In our experience, there isn’t a specific preference to either of these roads. They’re both beautiful with the only exception being that the Maroela loop will probably be quieter with fewer vehicles.
About 20 kilometres after the Sand River crossing, you come across a ‘get out’ point called Kruger Tablets. Here you may get out your vehicle to go and take a closer look at the tablets mounted on two massive granite boulders.
Beware though this is the wild African bush and we have, on a few occasions, encountered lions and leopards at the tablets. More so than any other get out spot, this one has lots of animals in the vicinity, so please be careful.
The Kruger Tablets are dedicated to Paul Kruger, President of the South African Republic from 1883-1900 and the founder of the Sabie Game Reserve (present day Kruger National Park). Continuing north on your Kruger Park safari, it's another 15 kilometres to Tshokwane Picnic Site, a welcome and well-deserved rest where you can safely get out your vehicle, make use of the ablutions, order food and coffee or just relax for a few minutes before continuing your journey north towards Satara Rest Camp.
After Tshokwane Picnic Site, the road winds lazily along the banks of the Munywini River, usually dry but still a magnet for animals like elephant (Loxodonta africana), kudu (Tragelaphus strepsiceros) and buffalo (Syncerus caffer).

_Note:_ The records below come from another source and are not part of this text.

O -0.367 5.079 30.961
Cr -9.235 3.477 31.771
Cr -4.39 0.744 31.913
O -8.303 1.927 32.624
O -3.864 2.34 32.919
O -1.152 3.148 32.881
La -6.112 3.421 32.89
O -3.181 5.045 33.002
O -5.915 0.433 33.107
La -0.995 0.738 33.1
O -8.576 4.625 33.255
Cr -7.616 0.757 34.08
Cr -2.738 3.474 34.075
O -6.668 2.247 34.932
La -4.442 0.809 35.089
O -9.283 1.101 35.155
O -2.26 1.95 35.234
O -4.349 3.793 35.236
O -1.596 4.63 35.187
La -9.147 3.501 35.32
O -6.952 4.942 35.488
Cr -1.111 0.761 36.325
Cr -5.987 3.453 36.325
O -5.018 1.963 37.16
La -2.83 3.404 37.331
O -7.624 3.114 37.415
O -9.71 4.956 37.416
O -2.688 0.423 37.496
O -0.627 2.278 37.459
La -7.532 0.714 37.561
O -5.305 4.658 37.717
Cr -4.363 0.761 38.563
Cr -9.238 3.453 38.563
O -3.421 2.247 39.407
La -1.195 0.809 39.564
O -6.036 1.101 39.631
O -8.761 1.95 39.709
O -1.102 3.793 39.711
O -8.098 4.63 39.663
La -5.9 3.501 39.795
O -3.705 4.942 39.964
Cr -7.612 0.761 40.801
Cr -2.74 3.453 40.8
O -1.771 1.963 41.636
La -9.331 3.404 41.806
O -7.128 2.278 41.934
O -4.377 3.114 41.891
O -6.463 4.956 41.892
O -9.189 0.423 41.972
La -4.285 0.714 42.037
O -2.058 4.658 42.192
Cr -1.116 0.761 43.039
Cr -5.991 3.453 43.039
O -0.184 2.274 43.903
La -7.738 0.814 43.996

There are two waterholes along this section of road, the first one, Mazithi, 13 kilometres from Tshokwane and the second one, Kumana, another 10 kilometres after Mazithi. When they have water, they attract large herds of animals and it’s worthwhile stopping and switching your vehicle off to spend some time at these waterholes, for interesting sightings. If it’s dry, move on.

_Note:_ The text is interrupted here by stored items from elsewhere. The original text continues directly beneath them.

O 9.344 13.763 7.921
Hf 2.476 2.774 8.914
Hf 4.997 5.053 8.913
Hf 2.476 8.006 8.914
Hf 7.519 8.006 8.914
Hf 4.997 10.284 8.913
Hf 10.04 10.285 8.913
Hf 7.519 13.236 8.914
Hf 10.04 15.516 8.913
O 1.221 1.212 9.867
O 1.221 6.444 9.868
O 6.263 6.443 9.868
O 3.742 6.614 9.869
O 8.785 6.614 9.867
O 6.263 11.674 9.868
O 3.742 11.845 9.869
O 8.785 11.845 9.867
O 1.214 3.83 10.273
O 6.257 3.829 10.272
O 3.736 3.996 10.274
O 1.214 9.061 10.273
O 6.257 9.06 10.273
O 3.736 9.227 10.274
O 8.779 9.227 10.271
O 8.78 14.458 10.272
Hf 2.478 5.39 11.246
Hf 7.521 5.389 11.245
Hf 4.999 7.665 11.246
Hf 10.043 7.665 11.243
Hf 2.477 10.622 11.246
Hf 7.521 10.62 11.245
Hf 5 12.896 11.245
Hf 10.043 12.896 11.244
O 1.791 1.919 12.214
O 4.313 5.904 12.215
O 9.358 5.903 12.211
O 1.791 7.149 12.216
O 6.834 7.149 12.213
O 4.312 11.136 12.216
O 9.356 11.136 12.213
O 6.835 12.38 12.211
O 4.308 3.29 12.939
O 1.786 4.528 12.937
O 6.828 4.529 12.936
O 4.306 8.522 12.94
O 9.348 8.524 12.933
O 1.787 9.76 12.938
O 6.825 9.76 12.936
O 9.351 13.755 12.935
Hf 2.475 2.771 13.93
Hf 4.996 5.048 13.929
Hf 2.474 8.003 13.93
Hf 7.515 8.003 13.928
Hf 4.993 10.278 13.93
Hf 10.039 10.278 13.926
Hf 7.518 13.233 13.926
Hf 10.039 15.513 13.928
O 1.222 1.212 14.874
O 1.219 6.441 14.878
O 6.261 6.439 14.879
O 3.74 6.609 14.88
O 8.781 6.61 14.867
O 6.262 11.67 14.874
O 3.74 11.838 14.883
O 8.784 11.838 14.876
O 1.21 3.826 15.283
O 6.253 3.824 15.281
O 3.732 3.993 15.285
O 1.211 9.061 15.287
O 6.252 9.057 15.285
O 3.732 9.222 15.291
O 8.774 9.224 15.276
O 8.774 14.45 15.274
Hf 2.471 5.387 16.26
Hf 7.524 5.38 16.259
Hf 4.994 7.661 16.26
Hf 10.037 7.658 16.256
Hf 2.47 10.618 16.267
Hf 7.519 10.617 16.255
Hf 4.997 12.892 16.259
Hf 10.04 12.894 16.257
O 1.78 1.913 17.231
O 4.297 5.907 17.234
O 9.379 5.882 17.189
O 1.785 7.146 17.233
O 6.828 7.141 17.218
O 4.302 11.137 17.239
O 9.348 11.14 17.229
O 6.826 12.375 17.218
O 4.297 3.291 17.944
O 1.778 4.522 17.944
O 6.817 4.525 17.943
O 9.331 8.542 17.924
O 6.814 9.768 17.945
O 9.344 13.755 17.932
O 4.312 8.516 17.96
O 1.798 9.758 17.963
Hf 2.479 2.764 18.942
Hf 4.987 5.045 18.941
Hf 7.501 8.002 18.926
Hf 4.998 10.28 18.949
Hf 10.038 10.274 18.938
Hf 7.521 13.216 18.936
Hf 10.035 15.515 18.944
Hf 2.477 7.99 18.954
O 8.767 6.615 19.753
O 1.221 1.216 19.92
O 1.224 6.42 19.903
O 6.24 6.437 19.908
O 3.737 6.61 19.932
O 6.267 11.657 19.912
O 3.747 11.846 19.916
O 8.78 11.822 19.903
O 1.22 3.805 20.284
O 6.243 3.789 20.272
O 3.735 4.003 20.297
O 1.203 9.036 20.298
O 6.257 9.042 20.31
O 3.744 9.219 20.31
O 8.774 9.21 20.297
O 8.757 14.441 20.251
Hf 7.482 5.355 21.24
Hf 10.005 7.67 21.241
Hf 2.458 5.364 21.285
Hf 5.003 7.669 21.312
Hf 2.494 10.599 21.279
Hf 7.506 10.591 21.296
Hf 5 12.897 21.3
Hf 10.024 12.882 21.282
O 9.232 5.941 22.009
O 6.754 7.061 22.337
O 9.283 11.099 22.281
O 4.26 11.162 22.3
O 6.725 12.283 22.348
O 1.646 1.765 22.426
O 4.185 5.965 22.356
O 1.668 7.035 22.35
O 4.271 3.309 22.937
O 1.752 4.448 22.914
O 6.799 4.483 22.923
O 2.006 9.593 22.889
O 9.244 13.665 22.894
O 9.354 8.418 22.998
O 4.411 8.49 23.022
O 6.851 9.715 22.969
La 0.077 0.065 23.92
Hf 2.546 2.727 24.001
Hf 0.045 5.126 23.96
Hf 5.095 5.119 23.956
Hf 2.584 7.906 23.962
Hf 7.568 7.932 24.001
Hf 5.094 10.369 23.971
Hf 7.583 13.143 23.998
O 1.232 6.386 25.137
O 6.258 6.38 25.142
O 3.818 11.919 25.119
O 6.224 3.69 25.186
O 1.219 3.771 25.183
O 3.733 4.165 25.176
O 6.287 8.935 25.23
O 3.786 9.392 25.209
O 8.793 9.392 25.183
O 6.306 11.61 25.182
O 8.809 11.904 25.204
O 8.707 14.54 25.239
O 3.74 6.688 25.268
O 1.326 8.884 25.265
O 8.706 6.759 25.375
O 1.341 1.356 25.464
Hf 4.909 2.714 26.41
Hf 2.422 5.188 26.388
Hf 7.455 5.152 26.416
Hf 4.934 7.959 26.416
Hf 10.015 7.991 26.442
Hf 2.444 10.362 26.432
Hf 7.479 10.381 26.412
Hf 9.968 13.197 26.39
O 3.179 3.351 27.418
O 5.702 4.528 27.425
O 0.693 4.559 27.438
O 0.686 9.794 27.438
O 5.735 9.775 27.444
O 3.249 8.599 27.483
O 8.262 8.626 27.477
O 8.273 13.841 27.495
O 0.756 7.128 28.027
O 5.802 7.111 28.033
O 3.27 11.255 28.043
O 8.314 11.252 28.044
O 5.787 12.355 28.04
O 0.672 1.939 28.145
O 3.26 6 28.053
O 8.271 5.982 28.086
Hf 2.47 2.494 29.086
Hf 5.006 5.407 29.075
Hf 10.035 5.409 29.088
Hf 2.48 7.712 29.09
Hf 7.537 7.715 29.082
Hf 5.007 10.636 29.082
Hf 10.044 10.646 29.079
Hf 7.524 12.951 29.092
O 6.251 3.846 30.078
O 1.216 3.856 30.088
O 3.732 4.049 30.071
O 1.21 9.074 30.08
O 6.258 9.072 30.079
O 3.736 9.285 30.088
O 8.784 9.289 30.093
O 8.776 14.515 30.107
O 1.205 1.232 30.479
O 1.198 6.468 30.456
O 6.239 6.466 30.459
O 3.722 6.657 30.459
O 8.764 6.661 30.478
O 6.241 11.692 30.459
O 3.72 11.893 30.454
O 8.766 11.892 30.462
Hf 4.986 2.8 31.425
Hf 2.468 5.091 31.425
Hf 7.506 5.095 31.432
Hf 4.992 8.033 31.427
Hf 10.036 8.035 31.427
Hf 2.469 10.322 31.428
Hf 7.512 10.319 31.43
Hf 10.03 13.269 31.432
O 3.164 3.33 32.42
O 0.65 4.561 32.429
O 5.681 4.558 32.423
O 3.168 8.559 32.426
O 8.211 8.564 32.43
O 0.649 9.788 32.431
O 5.689 9.788 32.425
O 8.206 13.794 32.432
O 0.637 1.949 33.143
O 3.163 5.942 33.138
O 8.204 5.94 33.144
O 0.641 7.177 33.139
O 5.687 7.176 33.137
O 3.165 11.175 33.137
O 8.208 11.174 33.138
O 5.685 12.408 33.135
Hf 2.468 2.468 34.107
Hf 4.99 5.421 34.109
Hf 10.033 5.42 34.111
Hf 2.468 7.699 34.108
Hf 7.513 7.699 34.11
Hf 4.991 10.651 34.109
Hf 10.034 10.651 34.11
Hf 7.512 12.929 34.111
O 1.211 3.858 35.089
O 6.253 3.858 35.086
O 3.732 4.027 35.085
O 1.211 9.089 35.089
O 6.254 9.089 35.087
O 3.733 9.259 35.087
O 8.776 9.259 35.089
O 8.776 14.49 35.09
O 1.204 1.24 35.49
O 1.202 6.471 35.49
O 6.245 6.472 35.49
O 3.724 6.645 35.489
O 8.767 6.645 35.492
O 6.245 11.702 35.489
O 3.723 11.877 35.487
O 8.767 11.876 35.491
Hf 4.991 2.801 36.442
Hf 2.47 5.082 36.441
Hf 7.512 5.082 36.442
Hf 4.991 8.033 36.442
Hf 10.035 8.033 36.443
Hf 2.47 10.313 36.442
Hf 7.513 10.313 36.442
Hf 10.035 13.264 36.443
O 3.167 3.328 37.438
O 0.647 4.553 37.44
O 5.689 4.553 37.439
O 3.167 8.559 37.439
O 8.211 8.56 37.44
O 0.647 9.785 37.44
O 5.689 9.784 37.439
O 8.21 13.791 37.44
O 3.156 5.938 38.15
O 5.677 7.173 38.15
O 3.156 11.169 38.149
O 5.677 12.405 38.149
O 0.634 1.942 38.15
O 8.199 5.938 38.151
O 0.633 7.174 38.151
O 8.199 11.169 38.15
Hf 2.458 2.467 39.123
Hf 4.979 5.411 39.123
Hf 10.023 5.411 39.124
Hf 2.458 7.698 39.123
Hf 7.502 7.698 39.123
Hf 4.979 10.643 39.123
Hf 10.023 10.643 39.124
Hf 7.502 12.929 39.123
O 1.201 3.84 40.117
O 6.244 3.84 40.116
O 3.723 4.036 40.116
O 1.201 9.071 40.117
O 6.244 9.071 40.117
O 3.723 9.267 40.116
O 8.766 9.267 40.117
O 8.766 14.498 40.117
O 1.195 1.214 40.491
O 1.195 6.445 40.491
O 6.238 6.445 40.491
O 3.716 6.662 40.49
O 8.759 6.662 40.491
O 6.238 11.676 40.49
O 3.716 11.893 40.49
O 8.759 11.893 40.491
Hf 4.996 2.78 41.469
Hf 2.474 5.093 41.467
Hf 7.517 5.093 41.467
Hf 4.996 8.011 41.469
Hf 10.039 8.011 41.469
Hf 2.474 10.325 41.467
Hf 7.517 10.325 41.467
Hf 10.039 13.242 41.469
O 3.269 3.391 42.531
O 0.749 4.482 42.531
O 5.792 4.482 42.53
O 3.269 8.622 42.531
O 8.313 8.622 42.531
O 0.749 9.713 42.531
O 5.792 9.713 42.53
O 8.313 13.853 42.531
O 0.668 1.902 43.12
O 3.191 5.971 43.117
O 8.234 5.971 43.117
O 0.668 7.134 43.12
O 5.711 7.134 43.12
O 3.191 11.202 43.117
O 8.234 11.202 43.117
O 5.711 12.365 43.12
Hf 2.395 2.534 44.135
Hf 4.912 5.33 44.133
Hf 9.955 5.33 44.133
Hf 2.395 7.766 44.135
Hf 7.438 7.766 44.135
Hf 4.912 10.562 44.133
Hf 9.955 10.561 44.133
Hf 7.438 12.997 44.135

The defect with the wall at one place (Hf143LaO288, charge -1), relaxed in r2SCAN+rVV10:
432
Lattice="10.0866 5.2312 0 0 10.4624 0 -0.0006 0.0002 45.3435" pbc="T T T"
O 1.21 1.069 0.008
O 1.218 3.768 0.012
O 6.262 3.768 0.011
O 3.74 4.085 0.011
O 1.21 6.3 0.008
O 6.253 6.3 0.007
O 3.732 6.785 0.008
O 8.775 6.784 0.008
O 1.218 8.999 0.012
O 6.262 8.999 0.012
O 3.74 9.316 0.011
O 8.783 9.316 0.011
O 6.253 11.531 0.007
O 3.732 12.016 0.008
O 8.775 12.016 0.008
O 8.783 14.547 0.011
Hf 0.029 2.528 1.22
Hf 2.55 5.324 1.22
Hf 7.593 5.324 1.22
Hf 0.029 7.759 1.22
Hf 5.072 7.759 1.22
Hf 2.55 10.555 1.22
Hf 7.593 10.555 1.22
Hf 5.072 12.991 1.22
O 1.754 1.893 2.24
O 4.275 5.959 2.24
O 9.319 5.959 2.24
O 1.754 7.124 2.24
O 6.797 7.124 2.24
O 4.275 11.19 2.24
O 9.319 11.19 2.24
O 6.797 12.355 2.24
O 4.202 3.376 2.833
O 1.68 4.476 2.833
O 6.723 4.475 2.832
O 4.202 8.607 2.833
O 9.245 8.608 2.832
O 1.68 9.707 2.833
O 6.723 9.707 2.832
O 9.245 13.839 2.832
Hf 2.47 2.77 3.887
Hf 4.992 5.082 3.887
Hf 2.47 8.001 3.887
Hf 7.514 8.001 3.887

There is also a short detour just after Kumana waterhole to a large Baobab tree (Adansonia digitata). It's worth your while to turn off and go take a look. Onward north we go!
Typical African savanna will start to become more apparent from here on. Also, larger herds of animals such as Burchell’s zebra (Equus quagga burchellii), impala (Aepyceros melampus), giraffe (Giraffa camelopardalis) and wildebeest (Connochaetus taurinus) are encountered. Satara is also a good area to spot the elusive cheetah (Acinnoyx jubatis) as the vegetation and prey species accommodate this predator very well.
Continue on with the H1-3 until you reach Satara Rest Camp, your stopover for the night.
This is a long, but rewarding route! The Kruger National Park shows you its true beauty on this route and here at Kruger Wildlife Safaris, it’s one of our favourites.
The road is relatively quiet and there will be periods where you see nobody else for a while. From Skukuza, cross the Sabie and Sand Rivers and continue on to Nwatindlopfu waterhole on the main H1-2 Great North Road. At Nwatindlopfu waterhole, turn left onto a dirt road, the S36.
You will pass a few waterholes - Jones se Dam, Manzimhlope and of course, Nwatindlopfu. Drive slowly in this area as there are good opportunities to spot predators such as lion and leopard.
You’ll drive for 19 kilometres before coming to an intersection, stick to the S36 and continue on to Nhlanguleni Picnic Site, where you can get out your vehicle, use the ablutions and stretch your legs before continuing on. There are no shops at this picnic site but it’s well worth sitting here for a while to catch up on some bird spotting before continuing.
From Nhlanguleni, you’ll reach an intersection after 9 kilometres - don’t turn off. Keep going on the S36, heading north. Then, 12 kilometres further up the road, you’ll arrive at the Muzandzeni Picnic Site and your turn off, the S126.
Driving in an easterly direction, follow the Sweni River all the way back to the main H1-3 tar road. It’s 22 kilometres long but an awesome drive, with stunning scenery and lots of opportunities to see animals.
Once you reach the tarred H1-3 main road, turn left and it’s a short distance of 10 kilometres before you reach Satara Rest Camp.
Satara Rest Camp is situated in central Kruger Park and is known as a hotspot for predators.
Vegetation is typical African savanna interspersed with marula trees (Sclerocarya birrea) and quite different to the bush you would encounter in the southern areas of the Kruger National Park at camps like Lower Sabie and Pretoriuskop Rest Camp.
You’re likely to encounter lion and hyena (Crocuta crocuta) and, if you’re very lucky, leopard and cheetah. There are some awesome game drive routes in this area so stay a few nights and explore the area thoroughly.